Long period comets have orbital periods greater than 200 years, and as great as tens of thousands of years. Their orbits are highly eccentric, and randomly oriented. Their aphelion's are in the vicinity of the scattered disk or Oort Cloud, and the disturbance that sent them into the inner solar system may be due to collisions, passages of other suns, or even the pull of the Milky Way. It is not thought that these bodies originated in deep interstellar space, but rather they were formed in the outer solar system along with the giant planets, and their orbits were scattered into the scattered disk or Oort Cloud by passages near those planets.

Single-apparition comets are somewhat mis-named, as they are equivalent to long period comets but with extremely long periods, hundreds of thousands to millions of years. These are still thought to be members of the solar system, captives of the Sun's gravity. While passing through the inner Solar System their orbits may appear to be parabolic or even slightly hyperbolic, but they sill still have aphelia in the Oort Cloud.

Historically, comets were distinct from asteroids by the presence of a coma (meaning hair) or tail, while asteroids (meaning starlike) were points. We now know that the fuzzy appearance and the tails are due to outgassing, as the Sun's warmth vaporizes water and other ices, which in turn carry dust and larger particles away from the comet's nucleus. This forms a huge cloud (still nearly a vacuum) around the core of the comet, giving it a fuzzy appearance. Interaction with the solar wind blows the dust and gasses into one or more tails.

Comets may have multiple tails. The gas tail is illuminated by photo-ionization, and points directly away from the Sun (blown by the solar wind).

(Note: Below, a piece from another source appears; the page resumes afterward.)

[6.93, 9.75, 39.89], [0.1, 0.03, 38.86], [4.16, 7.64, 38.22], [6.82, 7.42, 38.03], [7.28, 10.01, 37.83], [0.35, 9.2, 37.2], [4.52, 7.91, 36.16], [6.38, 7.1, 35.52], [6.84, 9.68, 35.33], [0.71, 9.46, 35.14], [4.76, 5.85, 34.5], [6.75, 7.34, 33.47], [6.35, 9.33, 32.99], [0.36, 9.13, 32.69], [5.1, 6.06, 32.41], [4.7, 8.09, 31.93], [6.76, 9.52, 31.03], [8.63, 8.88, 30.31], [4.74, 5.96, 29.96], [5.24, 8.31, 30.0], [7.08, 7.86, 29.1], [4.41, 10.08, 46.81], [4.05, 0.84, 46.29], [6.84, 0.72, 46.17], [2.82, 8.85, 45.85], [2.47, 10.83, 45.21], [4.47, 1.14, 44.26], [6.33, 0.33, 43.63], [6.77, 2.9, 43.4], [2.86, 11.12, 43.18], [4.71, 10.3, 42.58], [6.68, 0.58, 41.55], [6.34, 2.58, 40.92], [2.41, 10.78, 40.72], [5.07, 10.56, 40.53], [4.73, 1.33, 39.89], [6.7, 2.84, 38.86], [1.97, 10.45, 38.22], [4.62, 10.23, 38.03], [5.08, 1.59, 37.83], [6.94, 0.78, 37.2], [2.32, 10.71, 36.16], [4.18, 9.9, 35.52], [4.64, 1.26, 35.33], [7.3, 1.04, 35.14], [2.57, 8.65, 34.5], [4.51, 10.19, 33.5], [4.19, 0.95, 32.82], [6.81, 0.73, 32.68], [2.87, 8.92, 32.47], [2.59, 10.88, 31.75], [4.54, 1.16, 30.75], [6.44, 0.32, 30.3], [2.38, 8.63, 29.69], [3.12, 11.16, 29.7], [5.01, 10.2, 29.34]], "relaxed_positions_A": [[2.2, 1.33, 6.95], [4.4, 6.69, 6.97], [2.2, 4.59, 7.12], [4.39, 9.91, 7.36], [2.2, 7.66, 7.6], [0.0, 1.97, 7.6], [4.4, 3.76, 9.47], [2.2, 9.41, 9.55], [4.39, 6.97, 10.02], [2.2, 1.39, 10.08], [0.0, 10.21, 10.53], [2.2, 4.55, 10.5], [2.2, 6.31, 12.35], [4.39, 0.7, 12.35], [2.2, 9.55, 12.82], [4.39, 3.94, 12.82], [2.2, 1.56, 13.29], [0.0, 7.17, 13.29], [4.39, 8.89, 15.15], [2.2, 3.28, 15.15], [4.39, 0.91, 15.62], [2.2, 6.52, 15.62], [0.0, 4.14, 16.08], [2.2, 9.75, 16.08], [2.2, 0.25, 17.95], [4.39, 5.86, 17.95], [2.2, 3.49, 18.41], [4.39, 9.1, 18.41], [2.2, 6.72, 18.88], [0.0, 1.11, 18.88], [4.39, 2.83, 20.74], [2.2, 8.44, 20.74], [4.39, 6.07, 21.21], [2.2, 0.45, 21.21], [0.0, 9.3, 21.68], [2.2, 3.69, 21.68], [2.21, 5.35, 23.59], [4.39, 11.08, 23.47], [2.2, 8.58, 23.94], [4.43, 3.05, 24.08], [2.17, 0.69, 24.4], [8.79, 6.16, 24.53], [4.41, 7.94, 26.41], [2.32, 2.44, 26.36], [8.78, 11.0, 26.57], [2.24, 5.69, 26.87], [0.08, 2.75, 27.44], [2.16, 8.93, 26.88], [6.59, 1.33, 6.95], [0.0, 6.69, 6.97], [6.59, 4.59, 7.12], [8.79, 9.91, 7.36], [6.59, 7.66, 7.6], [4.4, 1.97, 7.6], [0.0, 3.76, 9.47], [6.59, 9.41, 9.55], [8.79, 6.97, 10.02], [6.59, 1.39, 10.08], [4.4, 10.21, 10.53], [6.59, 4.55, 10.5], [6.59, 6.31, 12.35], [8.79, 0.7, 12.35], [6.59, 9.55, 12.82], [8.79, 3.94, 12.82], [6.59, 1.56, 13.29], [4.39, 7.17, 13.29], [8.79, 8.89, 15.15], [6.59, 3.28, 15.15], [8.79, 0.91, 15.62], [6.59, 6.52, 15.62], [4.39, 4.14, 16.08], [6.59, 9.75, 16.08], [6.59, 0.25, 17.95], [8.79, 5.86, 17.95], [6.59, 3.49, 18.41], [8.79, 9.1, 18.41], [6.59, 6.72, 18.88], [4.39, 1.11, 18.88], [8.79, 2.83, 20.74], [6.59, 8.44, 20.74], [8.79, 6.07, 21.21], [6.59, 0.45, 21.21], [4.39, 9.3, 21.68], [6.59, 3.69, 21.68], [6.59, 5.37, 23.55], [8.77, 11.08, 23.48], [6.56, 8.59, 23.95], [8.78, 3.03, 24.06], [6.56, 0.66, 24.5], [4.41, 6.17, 24.56], [8.73, 7.91, 26.35], [6.62, 2.44, 26.42], [4.21, 11.17, 26.59], [6.69, 5.49, 26.79], [4.53, 3.05, 27.75], [6.54, 9.1, 26.91], [2.21, 1.67, 46.83], [1.85, 3.65, 46.32], [4.64, 3.53, 46.19], [0.63, 0.43, 45.87], [0.27, 2.42, 45.24], [2.27, 3.95, 44.29], [4.13, 3.14, 43.65], [4.58, 5.71, 43.43], [0.66, 2.7, 43.2], [2.51, 1.89, 42.6], [4.48, 3.39, 41.58], [4.15, 5.39, 40.94], [0.21, 2.36, 40.75], [2.87, 2.14, 40.55], [2.53, 4.14, 39.92], [4.5, 5.65, 38.88], [8.56, 2.03, 38.24], [2.43, 1.81, 38.05], [2.89, 4.4, 37.86], [4.75, 3.59, 37.22], [0.13, 2.3, 36.18], [1.99, 1.49, 35.54], [2.45, 4.07, 35.35], [5.1, 3.86, 35.16], [0.37, 0.24, 34.52], [2.34, 1.74, 33.46], [2.01, 3.74, 32.79], [4.69, 3.53, 32.63], [0.74, 0.49, 32.43], [0.37, 2.48, 31.8], [2.44, 3.97, 30.69], [4.27, 3.17, 30.06], [0.07, 0.02, 30.08], [0.72, 2.72, 29.76], [2.47, 1.79, 29.05], [0.02, 4.47, 46.83], [8.44, 6.45, 46.32], [2.44, 6.33, 46.19], [7.22, 3.24, 45.87], [6.87, 5.22, 45.24], [0.08, 6.76, 44.29], [1.94, 5.95, 43.65], [2.38, 8.52, 43.43], [7.25, 5.51, 43.2], [0.32, 4.69, 42.6], [2.29, 6.2, 41.58], [1.95, 8.19, 40.94], [6.81, 5.17, 40.75], [0.68, 4.95, 40.55], [0.34, 6.95, 39.92], [2.3, 8.46, 38.88], [6.36, 4.84, 38.24], [0.23, 4.62, 38.05], [0.69, 7.21, 37.86], [2.55, 6.4, 37.22], [6.72, 5.1, 36.18], [8.58, 4.29, 35.54], [0.25, 6.88, 35.35], [2.91, 6.66, 35.16], [6.96, 3.04, 34.52], [0.13, 4.54, 33.46], [8.6, 6.52, 32.81], [2.42, 6.28, 32.62], [7.31, 3.31, 32.43], [6.99, 5.28, 31.73], [0.17, 6.92, 30.76], [1.95, 5.93, 30.0], [6.76, 2.7, 29.76], [7.31, 5.72, 29.58], [0.29, 4.72, 29.4], [6.61, 7.28, 46.83], [6.25, 9.26, 46.32], [0.25, 9.14, 46.19], [5.02, 6.05, 45.87], [4.67, 8.03, 45.24], [6.67, 9.57, 44.29], [8.53, 8.75, 43.65], [0.18, 0.1, 43.43], [5.05, 8.31, 43.2], [6.91, 7.5, 42.6], [0.09, 9.0, 41.58], [8.54, 11.0, 40.94], [4.61, 7.97, 40.75], [7.27, 7.76, 40.55], [6.93, 9.75, 39.92], [0.11, 0.04, 38.88], [4.17, 7.65, 38.24], [6.82, 7.43, 38.05], [7.28, 10.02, 37.86], [0.36, 9.2, 37.22], [4.52, 7.91, 36.18], [6.38, 7.1, 35.54], [6.84, 9.68, 35.35], [0.71, 9.47, 35.16], [4.77, 5.85, 34.52], [6.75, 7.34, 33.48], [6.37, 9.34, 33.02], [0.36, 9.13, 32.7], [5.1, 6.06, 32.44], [4.7, 8.09, 31.94], [6.76, 9.52, 31.05], [8.63, 8.89, 30.33], [4.74, 5.95, 29.96], [5.24, 8.32, 30.02], [7.08, 7.87, 29.1], [4.41, 10.09, 46.83], [4.05, 0.84, 46.32], [6.84, 0.72, 46.19], [2.83, 8.85, 45.87], [2.47, 10.84, 45.24], [4.47, 1.15, 44.29], [6.33, 0.34, 43.65], [6.78, 2.91, 43.43], [2.86, 11.12, 43.2], [4.71, 10.3, 42.6], [6.68, 0.59, 41.58], [6.34, 2.58, 40.94], [2.41, 10.78, 40.75], [5.07, 10.56, 40.55], [4.73, 1.33, 39.92], [6.7, 2.84, 38.88], [1.97, 10.45, 38.24], [4.63, 10.23, 38.05], [5.09, 1.6, 37.86], [6.95, 0.79, 37.22], [2.32, 10.72, 36.18], [4.18, 9.91, 35.54], [4.64, 1.27, 35.35], [7.3, 1.05, 35.16], [2.57, 8.66, 34.52], [4.51, 10.19, 33.51], [4.2, 0.96, 32.85], [6.81, 0.73, 32.7], [2.88, 8.92, 32.49], [2.6, 10.88, 31.76], [4.54, 1.17, 30.77], [6.45, 0.33, 30.33], [2.38, 8.64, 29.69], [3.14, 11.16, 29.73], [5.03, 10.21, 29.35]], "largest_force_eV_per_A": 0.07}, "run_times": ["structure search with the learned potential PET-MAD and D3 (236 atoms): 374 s on 16 vCPUs (AMD EPYC).", "r²SCAN+rVV10 potentials and edges of a bulk crystal in our DFT code, 2 runs (5 to 6 atoms): 4 to 5 s each on 16 vCPUs (AMD EPYC).", "HSE06 band edges of a bulk crystal in our DFT code, 2 runs (5 to 6 atoms): 5 to 20 s each on 16 vCPUs (AMD EPYC, Intel Xeon).", "r²SCAN+rVV10 relaxation of a slab in our DFT code, 3 runs (96 to 236 atoms): 123 to 1,092 s each on 16 vCPUs (Intel Xeon).", "r²SCAN+rVV10 single point of a slab in our DFT code, 3 runs (96 to 236 atoms): 94 to 565 s each on 16 vCPUs (Intel Xeon)."]}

The dust tail consists of more massive particles (even if still minute) which tend to follow the comet's orbit around the sun as modified by the jets of their birth and the pressure of the solar wind, magnetic forces, thermal and photonic effects, and of other jets. There can be multiple dust tails, each formed by different outgassing jets from the comet's nucleus, or due to different particle masses (fine dust, for example, is more strongly affected by the solar wind than are sand-size grains). Tails frequently change appearance as the nucleus rotates, exposing different parts of its surface to the heat of the Sun, and as individual jets are born and die.

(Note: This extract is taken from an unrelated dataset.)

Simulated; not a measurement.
{"material": "amorphous Ge₄₀Sb₁₃Se₂₄S₂₃", "family": "selector and phase-change alloys", "design": {"base": "Ge", "second": "Sb", "second_percent": 13, "third": "S", "third_percent": 23, "fourth": "Se", "fourth_percent": 24}, "nominal_atomic_percent": {"Ge": 40.0, "S": 23.0, "Sb": 13.0, "Se": 24.0}, "method": "One cell of this glass, which learned potentials quenched from the melt and DFT then relaxed. One cell's values scatter about the glass's. The melts were cooled under a load, which was chosen to bring six trial glasses near their measured densities. So fast a quench leaves more disorder than a real glass has, and the composition may really crystallise or unmix. VASP then calculated the cells in r²SCAN+rVV10 at one k-point, without spin. A cell counts as relaxed if no force is over 0.15 eV/Å. A learned potential proposes how the ions follow a strain or a field, and directions in which it slides are pinned. That can leave one cell's modulus a fifth too high. The moduli are Voigt's averages, an upper bound. Neighbours are counted within 0.4 Å of the sum of their covalent radii but not across four-membered rings, and their means are over the atoms. The mean bond length averages each kind of bond's median. The formation energy is from the elements' crystals and molecules, whose runs had their own cutoff and k-meshes, with no correction. The electrons' responses are plain r²SCAN's. The spectrum is of independent electrons on a finer mesh, with the empty bands raised by HSE06's shift. Tauc's line is fitted where α is 100,000 to 400,000 per cm. The index is at 1550 nm, from that spectrum alone. The index leaves out the defects' absorption, below the Tauc gap or under 0.25 eV in r²SCAN. A nearly gapless cell's index can be a fifth from the others'.", "check_against_measurements": {"summary": "Against measurements on chalcogenide films and glasses, this method's mean error, and its root-mean-square error in a change, were: density 3% low and 4% (32 cases, and 1 with no value); Young's modulus 14% low and 20% (32 cases); index 7% high and 11% (18 cases); dielectric constant κ 4% high and 24% (8 cases, and 2 with no value); Tauc gap 22% low and 29% (27 cases). Over amorphous materials of all sorts, they were 1% high and 2% for 50 bond lengths, and 1% high and 13% for 53 coordination numbers. Between like materials the Tauc gap did no better than predicting no change. There were too few cases to judge dielectric constant κ. No formation energy or thermal conductivity was compared.", "properties": {"density": {"bar": "met", "least_change_taken_as_resolved": "10%"}, "Young's modulus": {"bar": "missed, with an error in a change of 20%, against a bar of 13% and 44% for predicting no change", "least_change_taken_as_resolved": "22%"}, "refractive index": {"bar": "missed, with an error in a change of 11%, against a bar of 3.5% and 22% for predicting no change", "least_change_taken_as_resolved": "13%"}, "mean bond length": {"bar": "missed, with an error in a change of 2.7% among films, against a bar of 2% and 22% for predicting no change", "least_change_taken_as_resolved": "4%"}, "mean coordination number": {"bar": "missed, with an error in a change of 13% (15% among films), against a bar of 10% and 69% for predicting no change", "least_change_taken_as_resolved": "17%"}}, "failed": {"Tauc gap, between like materials": "an error in a change of 29%, against a bar of 9% and 24% for predicting no change"}}, "atoms_in_the_cell": {"Ge": 40, "S": 23, "Sb": 14, "Se": 24}, "density_g_per_cm3": 4.48, "youngs_modulus_gpa": 33.87, "mean_coordination": 2.95, "mean_bond_length_angstrom": 2.465, "formation_energy_ev_per_atom": -0.122, "bulk_modulus_gpa": 23.43, "shear_modulus_gpa": 13.45, "failures": [], "structure_from_the_learned_potential": {"cubic_cell_side_angstrom": 13.927, "positions_angstrom": {"Ge": [[9.254, 12.207, 0.612], [5.773, 13.569, 10.101], [1.411, 1.163, 4.796], [10.808, 3.076, 1.174], [7.724, 3.077, 3.151], [8.839, 5.417, 5.782], [5.27, 4.636, 5.857], [3.137, 7.299, 5.031], [10.179, 7.278, 4.991], [7.734, 4.621, 9.346], [13.231, 0.641, 1.022], [2.085, 7.167, 7.345], [4.22, 2.635, 13.302], [10.115, 7.804, 8.591], [9.553, 11.995, 10.453], [8.494, 9.528, 2.726], [13.186, 3.15, 12.193], [5.308, 12.244, 12.247], [1.16, 12.945, 2.041], [10.727, 10.325, 8.979], [0.296, 3.977, 6.62], [12.122, 4.829, 3.875], [13.314, 11.933, 5.064], [10.863, 11.767, 12.639], [7.332, 8.743, 13.227], [1.438, 1.044, 11.449], [4.688, 9.066, 7.685], [6.392, 12.694, 4.083], [12.425, 0.711, 6.807], [2.769, 11.62, 9.759], [6.708, 1.966, 10.368], [4.622, 1.91, 3.386], [7.503, 5.286, 11.711], [0.857, 9.352, 7.54], [10.379, 13.538, 7.458], [0.054, 11.292, 13.618], [2.597, 11.744, 0.381], [13.274, 11.019, 8.742], [7.013, 11.147, 13.91], [8.435, 0.499, 1.816]], "S": [[3.732, 13.506, 13.283], [13.557, 11.261, 1.965], [0.287, 5.152, 4.72], [2.87, 10.659, 7.636], [13.615, 2.17, 10.283], [5.774, 3.495, 8.999], [5.0, 13.713, 2.686], [9.057, 8.687, 11.769], [3.636, 5.271, 4.304], [5.696, 3.172, 1.939], [8.666, 8.991, 4.857], [10.171, 10.796, 2.138], [5.321, 2.282, 5.424], [12.759, 3.875, 1.9], [0.674, 11.573, 10.503], [5.004, 8.514, 5.561], [11.058, 13.525, 9.609], [10.655, 1.079, 2.147], [1.706, 8.336, 13.508], [3.783, 7.387, 8.798], [13.924, 12.84, 7.312], [12.724, 13.223, 12.951], [0.705, 2.099, 13.597]], "Sb": [[10.326, 3.252, 5.296], [9.244, 2.405, 9.613], [2.304, 5.517, 11.935], [9.94, 6.432, 12.398], [3.786, 8.955, 0.821], [5.529, 7.017, 12.251], [7.18, 12.394, 8.078], [11.946, 3.214, 7.734], [8.325, 1.255, 7.125], [2.71, 4.845, 0.743], [1.996, 8.846, 3.155], [5.094, 6.322, 1.084], [7.687, 6.769, 7.785], [0.692, 6.955, 1.38]], "Se": [[13.624, 5.457, 12.22], [3.999, 10.398, 11.372], [3.063, 3.029, 11.103], [1.854, 12.708, 4.403], [8.578, 13.401, 4.113], [2.012, 2.277, 6.775], [10.916, 2.757, 12.729], [11.693, 7.401, 6.838], [8.974, 4.445, 1.499], [11.076, 6.187, 10.083], [12.264, 9.812, 12.808], [0.003, 9.554, 5.361], [6.573, 9.773, 8.808], [3.511, 13.821, 9.3], [6.725, 3.043, 12.603], [10.324, 11.253, 6.76], [2.298, 2.231, 2.888], [8.219, 7.686, 1.289], [5.323, 12.385, 6.135], [11.541, 7.053, 3.084], [1.003, 5.393, 8.411], [12.987, 1.222, 4.512], [7.069, 5.343, 4.198], [6.325, 10.659, 2.442]]}}, "structure_relaxed_by_dft": {"cubic_cell_side_angstrom": 13.898, "positions_angstrom": {"Ge": [[9.285, 12.141, 0.595], [5.871, 13.478, 10.119], [1.373, 1.185, 4.738], [10.781, 3.052, 1.185], [7.732, 3.052, 3.221], [8.787, 5.386, 5.773], [5.232, 4.582, 5.925], [3.098, 7.273, 5.078], [10.062, 7.308, 4.985], [7.842, 4.481, 9.318], [13.183, 0.632, 0.903], [1.98, 7.213, 7.375], [4.454, 3.175, 13.443], [9.965, 7.73, 8.599], [9.659, 11.996, 10.445], [8.362, 9.397, 2.614], [13.176, 3.141, 12.196], [5.329, 12.195, 12.228], [1.109, 12.922, 1.97], [10.594, 10.195, 8.945], [0.255, 4.028, 6.582], [12.04, 4.857, 3.845], [13.247, 11.927, 4.97], [10.949, 11.711, 12.635], [7.174, 8.666, 13.133], [1.715, 1.311, 11.404], [4.669, 9.024, 7.766], [6.414, 12.598, 4.122], [12.445, 0.715, 6.708], [2.818, 11.652, 9.665], [6.811, 1.873, 10.445], [4.611, 1.797, 3.49], [7.525, 5.255, 11.641], [0.77, 9.415, 7.557], [10.425, 13.444, 7.339], [0.201, 11.023, 13.546], [2.629, 11.787, 0.375], [13.134, 11.175, 8.75], [7.091, 11.086, 13.755], [8.372, 0.457, 1.784]], "S": [[3.855, 13.466, 13.368], [13.674, 11.035, 1.918], [0.245, 5.212, 4.685], [2.881, 10.624, 7.572], [13.704, 2.244, 10.261], [5.903, 3.304, 8.955], [4.894, 13.547, 2.832], [9.028, 8.67, 11.82], [3.558, 5.203, 4.42], [5.697, 3.027, 2.028], [8.449, 8.911, 4.783], [10.127, 10.584, 2.051], [5.272, 2.2, 5.531], [12.723, 3.931, 1.872], [0.719, 11.738, 10.399], [5.021, 8.396, 5.664], [11.261, 13.349, 9.48], [10.559, 1.083, 2.21], [1.569, 8.562, 13.434], [3.672, 7.378, 8.858], [0.034, 12.843, 7.181], [12.865, 13.048, 12.872], [0.775, 2.111, 13.572]], "Sb": [[10.259, 3.218, 5.257], [9.348, 2.25, 9.625], [2.102, 5.745, 12.09], [9.924, 6.427, 12.418], [3.724, 9.241, 0.653], [5.467, 6.964, 11.9], [7.329, 12.298, 8.132], [11.87, 3.218, 7.66], [8.336, 1.178, 7.148], [2.264, 5.109, 0.986], [2.19, 9.082, 3.264], [5.008, 5.764, 0.599], [7.582, 6.621, 7.789], [0.571, 7.418, 1.518]], "Se": [[13.368, 5.472, 12.308], [3.943, 10.405, 11.374], [3.156, 3.496, 11.16], [1.799, 12.705, 4.341], [8.576, 13.354, 4.081], [1.921, 2.271, 6.763], [10.902, 2.644, 12.72], [11.582, 7.486, 6.822], [8.942, 4.421, 1.531], [11.172, 6.33, 10.116], [12.28, 9.696, 12.683], [0.017, 9.545, 5.297], [6.576, 9.666, 8.916], [3.664, 13.839, 9.224], [6.923, 3.033, 12.634], [10.27, 11.127, 6.696], [2.347, 2.215, 2.867], [7.89, 7.532, 1.256], [5.451, 12.188, 6.192], [11.393, 7.086, 3.068], [0.954, 5.37, 8.425], [12.931, 1.245, 4.389], [6.992, 5.3, 4.195], [6.282, 10.653, 2.295]]}}, "run_times": ["melt and quench on a learned NEP in LAMMPS, and an anneal on PET-MAD-S 1.6, 6 runs (95 to 101 atoms): 1,020 to 1,304 s each on 4 vCPUs (AMD EPYC).", "r²SCAN+rVV10 relaxation in VASP, 6 runs (95 to 101 atoms): 513 to 1,208 s each on 16 vCPUs (AMD EPYC, Intel Xeon).", "r²SCAN response to a field in VASP, 4 runs (95 to 101 atoms): 1,615 to 3,167 s each on 16 vCPUs (AMD EPYC, Intel Xeon).", "r²SCAN+rVV10 force constants in VASP, 4 runs (95 to 101 atoms): 500 to 714 s each on 16 vCPUs (AMD EPYC, Intel Xeon).", "r²SCAN+rVV10 elastic constants in VASP, 6 runs (95 to 101 atoms): 647 to 1,657 s each on 16 vCPUs (AMD EPYC, Intel Xeon).", "HSE06 levels in VASP, 4 runs (95 to 101 atoms): 109 to 206 s each on 16 vCPUs (AMD EPYC, Intel Xeon).", "r²SCAN optical spectrum in VASP, 4 runs (95 to 101 atoms): 480 to 789 s each on 16 vCPUs (AMD EPYC)."]}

The meteor showers that repeat every year are due to the Earth's orbit passing through the orbital path of a comet (possibly extinct). How close the Earth passes to the center of the orbit, and how close to the path of the comet itself, affects the strength of the shower.

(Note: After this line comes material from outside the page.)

from each such layer": {"r²SCAN+rVV10": [4.7, 4.6, 4.5], "rev-vdW-DF2": [6.0, 5.6, 5.3], "optB88-vdW": [3.8, 3.9, 3.9], "spread": [2.2, 1.7, 1.4]}}, "at_400_C": {"the inhibitor": "By r²SCAN+rVV10, on Mo(110) the inhibitor stays unless it decomposes, and on Si₃N₄ it stays. On Mo(110) no rate is given for the layer's loss by heat. On Si₃N₄ one more molecule would still lower the free energy, by about 0.1 eV, so a real layer may be denser, and may block better. The film's own surface is like Mo(110), so in this model further doses of the inhibitor would fare on the film as they do there.", "with a full layer wherever the inhibitor stays": "By r²SCAN+rVV10, on Mo(110) the precursor is taken up by reacting (MoO₂Cl₂ → MoO₂Cl₂*, between the inhibitors), at very roughly 10^-5 s⁻¹. On Mo(110) the inhibitors move aside by up to 1.8 Å, with no barrier calculated for that, so the layer may block more than this. On Mo(110) the top is that of squeezing in between the inhibitors, and is no saddle, so the rate is rough. On Si₃N₄ the precursor is taken up by reacting (N–H* + MoO₂Cl₂ → N–MoO₂Cl* + HCl), at about 10^-5 s⁻¹. Its calculated uptake is at least tenfold faster on Si₃N₄ by all 3 methods. It's under 10^-4 s⁻¹ on both by all 3 methods.", "with one molecule missing from each such layer": "By r²SCAN+rVV10, on Mo(110) the precursor binds by 4.0 eV and stays, and is assumed to be taken up at every collision, which is an upper limit, as any barrier on its way in is left out. On Si₃N₄ the precursor is taken up by reacting (N–H* + MoO₂Cl₂ → N–MoO₂Cl* + HCl), at very roughly 10^0 s⁻¹. On Si₃N₄ the top is no saddle, so the rate is rough. Its calculated uptake is at least tenfold faster on Mo(110) by all 3 methods. It's over 1 s⁻¹ on both by optB88-vdW."}}, "run_times": {"about": "Measured hours of all the calculations that this pair draws on, most of which other records share. A card is a GPU.", "programs": ["dft", "dft", "PET-MAD-S 1.6.0", "dft-python", "simple-dftd3 1.7"], "r²SCAN+rVV10": {"core_hours": 1549.84, "card_hours": 0.4}, "rev-vdW-DF2": {"core_hours": 180.31}, "optB88-vdW": {"core_hours": 196.55}, "HSE06-D3(BJ)": {"core_hours": 0.29, "card_hours": 0.2}, "ωB97M-V": {"core_hours": 0.41, "card_hours": 0.23}, "searches, and other runs": {"core_hours": 482.91, "card_hours": 0.19}}}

While the defining constituent of a comet may be ice (and primarily water ice), they are far from pure, and will generally contain materials from many areas of the original solar nebula, including refractory minerals formed near the Sun, probably chondrules, and certainly presolar grains. When they are not actively outgassing, comets are extremely dark, more so than charcoal. It seems likely that the outer crust of most comets consists of a crust of dust and dark organic matter, left over as the ices sublimated, a crust which grows thicker with every passage by the Sun until the comet ceases to vaporize and goes extinct.